Notably, they still won’t ban the guns.
Public schools are the nexus of our best and worst impulses as a society. Not only have they been sights of racism and bigotry, they can also be places of conformity, excluding disabled children, ignoring those with different learning styles, different ways of being social or interacting with their peers. If you can’t get up to start school at 7:30, can’t comfortably sit in a chair at a desk and take notes for eight hours, are best learning by doing when you are in a class structured around lectures, if you’re not sure what locker room to use, don’t talk or walk or look like the other children look. Often, the best some kid can hope for is that the school doesn’t know what to do with them. And throughout history, public schools used violence and coercion to reify the bigotry that was built into the very foundation of our country. Something, it turns out, a lot of people don’t want children to learn. Sort of proves the point, doesn’t it?

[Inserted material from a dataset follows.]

First-principles data

Calculations on the reaction Ru(Me-amd)2(CO)* → Ru(Me-amd)2* + CO* on Ru(0001) (Me-amd: N,N'-dimethylacetamidinate) with harmonic transition-state theory on r2SCAN+rVV10//rev-vdW-DF2 (remark: the same calculation in rev-vdW-DF2 missed its lab check on barriers; an earlier saddle may be higher) yield a log10 k_f(200 °C) in s⁻¹ of 10.0, a log10 k_f(300 °C) in s⁻¹ of 10.8, a log10 k_f(400 °C) in s⁻¹ of 11.4 and a log10(k_rev/s⁻¹) at 300 °C, per site at unit coverages of 8.7. With harmonic transition-state theory on r2SCAN+rVV10//rev-vdW-DF2, we obtain for the reaction Rh(acac)(CO)2* → Rh(CH3C(O)CHC(CH2)O)(CO)2* + H* on Rh(111) precovered with 5.1 O per nm² (1.57 nm² cell, acac: acetylacetonate) (remark: the same calculation in rev-vdW-DF2 missed its lab check on clean surfaces' barriers; the slab's lower magnetic state isn't used; may be too fast, as any rise to the separated fragments isn't counted) a log10 k_f(200 °C) in s⁻¹ of 9.7, a log10 k_f(300 °C) in s⁻¹ of 10.2, a log10 k_f(400 °C) in s⁻¹ of 10.5 and a base-10 logarithm of the reaction probability per incident gas molecule at 300 °C, if not blocked by the layer of 0.0. Calculations on N₂H₄(a) → 2 NH₂(a) over Mo(110) with harmonic transition-state theory on r2SCAN+rVV10//rev-vdW-DF2 (remark: the same calculation in rev-vdW-DF2 missed its lab check on barriers) yield a log10 k_f(200 °C) in s⁻¹ of 10.0, a log10 k_f(300 °C) in s⁻¹ of 10.7, a log10 k_f(400 °C) in s⁻¹ of 11.1, a log10(k_rev/s⁻¹) at 300 °C, per site at unit coverages of -14.6 and a log₁₀ of the surface reaction probability per collision from the gas phase at 300 °C of 0.0. With harmonic transition-state theory on rev-vdW-DF2, we obtain for the reaction TaNCl4* → TaCl4* + N* on N-terminated ε-TaN(10-11) (remark: this method missed its lab check on barriers; the barrier may be far too high, as the path may not begin at the reactant's lowest pose; only an estimate, as no saddle converged) a log10 k_f(200 °C) in s⁻¹ of 6.4, a log10 k_f(300 °C) in s⁻¹ of 7.3, a log10 k_f(400 °C) in s⁻¹ of 7.9 and a log10(k_rev/s⁻¹) at 300 °C, per site at unit coverages of -0.5. Calculations on the dissociation of COH* into OH* and C* on Mo/N-terminated β-Mo₂N(001) with harmonic transition-state theory on rev-vdW-DF2 (remark: this method missed its lab check on barriers) yield a log10 k_f(200 °C) in s⁻¹ of 12.3, a log10 k_f(300 °C) in s⁻¹ of 12.4, a log10 k_f(400 °C) in s⁻¹ of 12.5 and a log10(k_rev/s⁻¹) at 300 °C, per site at unit coverages of -0.2. Calculations on the reaction Ti(CH3C(CH2)CH3)(N(CH3)2)2Cl* → Ti(N(CH3)2)2Cl* + CH3C(CH2)CH3* on Al-terminated γ-TiAl(110) with harmonic transition-state theory on rev-vdW-DF2 (remark: this method missed its lab check on barriers; the program warned about an electronic state) yield a log10 k_f(200 °C) in s⁻¹ of 8.1, a log10 k_f(300 °C) in s⁻¹ of 9.2, a log10 k_f(400 °C) in s⁻¹ of 9.9 and a log10(k_rev/s⁻¹) at 300 °C, per site at unit coverages of 1.3. Calculations on the reaction MoO2Cl2* + SiCl3* → MoO2Cl* + SiCl4* on Si-terminated hexagonal MoSi2(10-11) with harmonic transition-state theory on RPBE//rev-vdW-DF2 (remark: the surface itself rearranges; close to its periodic image, so may depend on the cell's size; only an estimate, as no saddle converged; further bonds break past the saddle) yield a log10 of the forward reaction rate per site in s⁻¹ at unit coverages and 200 °C of 0.8, a log10 of the forward reaction rate per site in s⁻¹ at unit coverages and 300 °C of 2.8, a log10 of the forward reaction rate per site in s⁻¹ at unit coverages and 400 °C of 4.3 and a log10(k_rev/s⁻¹) at 300 °C, per site at unit coverages of 1.0. Calculations on the surface reaction PH(ads) → H(ads) + P(ads) on Si-terminated CoSi₂(111) with harmonic transition-state theory on optB88-vdW//rev-vdW-DF2 (remark: the same calculation in rev-vdW-DF2 missed its lab check on barriers) yield a log10 k_f(200 °C) in s⁻¹ of 7.1, a log10 k_f(300 °C) in s⁻¹ of 8.2, a log10 k_f(400 °C) in s⁻¹ of 8.9 and a log10(k_rev/s⁻¹) at 300 °C, per site at unit coverages of 7.5. Calculations on Ti(NH₃)I* dissociation to Ti(NH₂)I* + H* on the TiN(100) surface exposing both N and Ti with harmonic transition-state theory on r2SCAN+rVV10//rev-vdW-DF2 (remark: the same calculation in rev-vdW-DF2 missed its lab check on barriers) yield a log10 k_f(200 °C) in s⁻¹ of 7.5, a log10 k_f(300 °C) in s⁻¹ of 8.2, a log10 k_f(400 °C) in s⁻¹ of 8.8 and a log10(k_rev/s⁻¹) at 300 °C, per site at unit coverages of -0.3. With harmonic transition-state theory on RPBE//rev-vdW-DF2, we obtain for the reaction CH₃NCH₂* → CH₃NCH* + H* on Ru/Si-terminated CsCl-type RuSi(110) a log10 k_f(200 °C) in s⁻¹ of 9.5, a log10 k_f(300 °C) in s⁻¹ of 10.3, a log10 k_f(400 °C) in s⁻¹ of 10.8, a log10(k_rev/s⁻¹) at 300 °C, per site at unit coverages of 7.9 and a log₁₀ of the surface reaction probability per collision from the gas phase at 300 °C of -6.4. Calculations on SiFI₂* dissociation to SiFI* + I* on the NiSi(111) surface exposing both Ni and Si with harmonic transition-state theory on RPBE//rev-vdW-DF2 yield a log10 k_f(200 °C) in s⁻¹ of 11.3, a log10 k_f(300 °C) in s⁻¹ of 11.5 and a log10 k_f(400 °C) in s⁻¹ of 11.7. Calculations on the reaction [CH3][N]1[Si]2[N]([CH3])[C]12[CH3]* → cyclo[C(CH3)N(CH3)SiN(CH3)]* on Ir(111) with harmonic transition-state theory on RPBE//rev-vdW-DF2 (remark: an earlier saddle may be higher; further bonds break past the saddle) yield a log10 k_f(200 °C) in s⁻¹ of -12.0, a log10 k_f(300 °C) in s⁻¹ of -8.4, a log10 k_f(400 °C) in s⁻¹ of -5.8 and a log10 k_r (s⁻¹) for the reverse reaction at 300 °C of 7.9.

But public education also represents the best of what we could be. Like libraries, they are an acknowledgment that there is something so critical, so essential that a society owes its children as a place to learn, free of charge, not just the skills needed to do a job, but history and the scientific method and the works of Toni Morrison, and calculus. How to put together a newspaper or a yearbook, how to drive, how to speak a different language or use a circular saw. How to do group projects, and play on teams, and run for office. How to make friends. How to write, how to build a bridge out of balsa wood and an instrument from whatever you can find in your house and a diorama of a cell with candy and jello. The world is vast and wild and wonderful and awful and strange, but we want to bring kids together to help them understand it, and navigate it, and hopefully change it for the better.

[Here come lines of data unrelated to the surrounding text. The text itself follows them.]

As measured, Cu3 S4 Sb1 (famatinite, I-42m) has a band gap of 0.74 eV (298 K).
Q: What does DFT-HSE06 give for Cu3 S4 Sb1 (space group I-43m, No. 217)?
A: The calculated energy band gap is 1.36 eV.

Q: What does DFT-PBE give for Al3 B1 In2 N6 (space group P3m1, No. 156) (at the lattice parameters of Ga2Al3BN6)?
A: The CBM effective mass is 0.31 mₑ.

Task: estimate the HSE06@PBE result for ordered GeS0.5Te0.5 (space group Cm, No. 8) (-3% strain applied along the [010] axis).
Answer: calculated minimum vertical band gap 0.712 eV

Task: estimate the DFT-r2SCAN result for NbWS3Te (space group P3m1).
Answer: DOS within ~0.2 eV of E_F 0.453 states/eV per atom

Experiment gives unstrained Sr2FeNbO6 (cubic double perovskite, Fm-3m) a band gap of 2.06 eV.
Task: estimate the DFT-PBEsol result for strontium iron niobate (Sr2FeNbO6) (space group P4/mmm, No. 123) (+1.5% (110) biaxial strain).
Answer: calculated energy band gap 0.00 eV

Task: estimate the DFT (LDA) result for SbBN2 (space group P-6m2) (remark: without LO-TO splitting).
Answer: highest-frequency Γ mode without LO–TO splitting 752 1/cm

Task: estimate the DFT-PBEsol result for corundum vanadium sesquioxide (space group R-3c, No. 167) (+1.5% shear, axes [11-20] and [1-100]) (remark: doubtful).
Answer: DOS within ~0.2 eV of E_F 0.307 states/eV per atom and spin polarisation of the electronic states near the Fermi level 19.77 %

Q: What does SevenNet-l3i5 (machine-learned potential) give for Co5 Fe6 Pd1 (space group Pmmm, No. 47)?
A: The bulk modulus K is 204 GPa.

Task: estimate the GW (G₀W₀@PBE) result for germylene (GeH2) (space group P2_12_12_1, No. 19).
Answer: calculated energy band gap 1.67 eV

Task: estimate the DFT-PBE result for anatase-type zirconia.
Answer: relative energy (fluorite-type polymorph taken as zero) -63.03 meV atom⁻¹

Q: What does DFT-PBE give for a sheet of ordered In0.5AlGa0.5Se3 (+3.6% equibiaxial in-plane strain)?
A: The CBM effective mass is 0.20 mₑ.

Q: What does PBE+D3 give for a sheet of Bi1 Sb1 Te3 (+1.5% equibiaxial in-plane strain)?
A: The ionization energy is 5.33 eV.

Q: What does PET-OMat-S (machine-learned potential) give for Al5 Pt1 Ti2 (space group P2, No. 3)?
A: The bulk modulus K is 120 GPa.

Task: estimate the MACE-MPA-0+D3(BJ) (machine-learned potential) result for Cd1 Nb2 O9 Sr3 (space group P-3m1, No. 164).
Answer: volume 14.3 A^3/atom

As measured, In (I4/mmm) has a volume of 26.02 Å³/atom (diffraction).
Q: What does DFT-PBEsol give for bct indium?
A: The volume is 25.1 A^3/atom.

As measured, NiSe (P63/mmc) has a = 3.661, c = 5.356 Å (NiAs type (β), 293 K, Ni-rich phase boundary, cooled from 550 °C, X-ray powder diffraction) and a density of 7.2 g/cm³ (hexagonal, 298 K).
Q: What does DFT-r2SCAN give for hexagonal nickel selenide?
A: The length of lattice vector a is 3.652 Å, the c is 5.262 Å, the mass density is 7.522 g cm⁻³ and the mean nearest-neighbour distance is 2.485 Å.

Task: estimate the DFT-PBE result for Li1 O2 Sb1 (space group C2/c, No. 15) (remark: doubtful: it includes the strain energy of another functional's geometry).
Answer: formation enthalpy -1.43 eV per atom

Task: estimate the DFT-PBE result for lithium scandium tetrafluoride (LiScF4) (space group R-3m, No. 166).
Answer: volume 11.5 A^3/atom

Task: estimate the DFT-PBE result for Nb1 Pb2 (space group P6_222, No. 180).
Answer: calculated energy band gap 0.00 eV

Task: estimate the PBE+rVV10L result for Fe1 Ge1 Ni3 Zn3 (space group P4mm, No. 99) (at the lattice parameters of FeCo3Ni3Ge).
Answer: total magnetic moment per atom 0.32 μ_B/atom

Task: estimate the DFT-PBE result for NiCdZn2O4 (space group Cm).
Answer: volume 13.3 A^3/atom

Q: What does MACE-MPA-0 (machine-learned potential) give for GdGaO3 (space group R3c)?
A: The G_VRH is 59.62 GPa, the isotropic Young's modulus in the Voigt–Reuss–Hill (VRH) scheme is 153.6 GPa, the elastic stiffness constant C11 is 278.3 GPa, the elastic stiffness constant C12 is 147.4 GPa, the elastic stiffness constant C13 is 70.92 GPa and the elastic stiffness constant C33 is 113.0 GPa.

Q: What does DFT-PBEsol give for Bi1 H2 O4 Y1 (space group Pm, No. 6)?
A: The volume is 11.6 A^3/atom.

Q: What does DFT-PBEsol give for Cu9 In2 Sn1 (space group P-3m1, No. 164)?
A: The formation enthalpy is 0.00 eV per atom.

What if we cared about all kids? What if we didn’t punish children for being different, or for the experiences of their parents. What if we committed wholeheartedly to the project of public education - the belief that kids deserve to learn about the world and their place in it with all that entails. What if there were enough teachers and counselors in every school that they could have bathroom breaks and lunch breaks and could get to know all their students. What if neither teachers nor parents had to buy school supplies. What if breakfast and lunch were free for every kid. What if instead of trying to make all kids learn the same way and test the same way and act the same way, we figured out how to learn from each kid and made a world where their uniqueness was valued and supported.
Obviously, this is more complicated than any one policy change, or anyone policy issue. It’s not just a matter of more funding or more personnel, though more of both would certainly help. It would require us to settle the central political conflict of our time: between people who want to solve problems and people who would use problems to shore up their own power by turning society against marginalized groups. And more than anything else, it requires us to win that fight.
In 2021 Governor Glenn Youngkin rode a wave of contrived outrage around schools to the governor’s mansion in Virginia by asserting that only some parents matter, and only some kids. Because Democrats still control the Senate in Virginia, he hasn’t been able to inflict as much damage as I am sure he would like. If you’d like to help contain that damage for the rest of his term, I made you a list of ways you can help in this post. But this fight is happening in every school district, in every state across the country. Whether by going to school board meetings, campaigning for progressive candidates for state legislature and Governor and city council, or by making sure fascists don’t take over the federal government, we all have an opportunity to build a world where we can all thrive.
That’s your homework, friends. Class dismissed!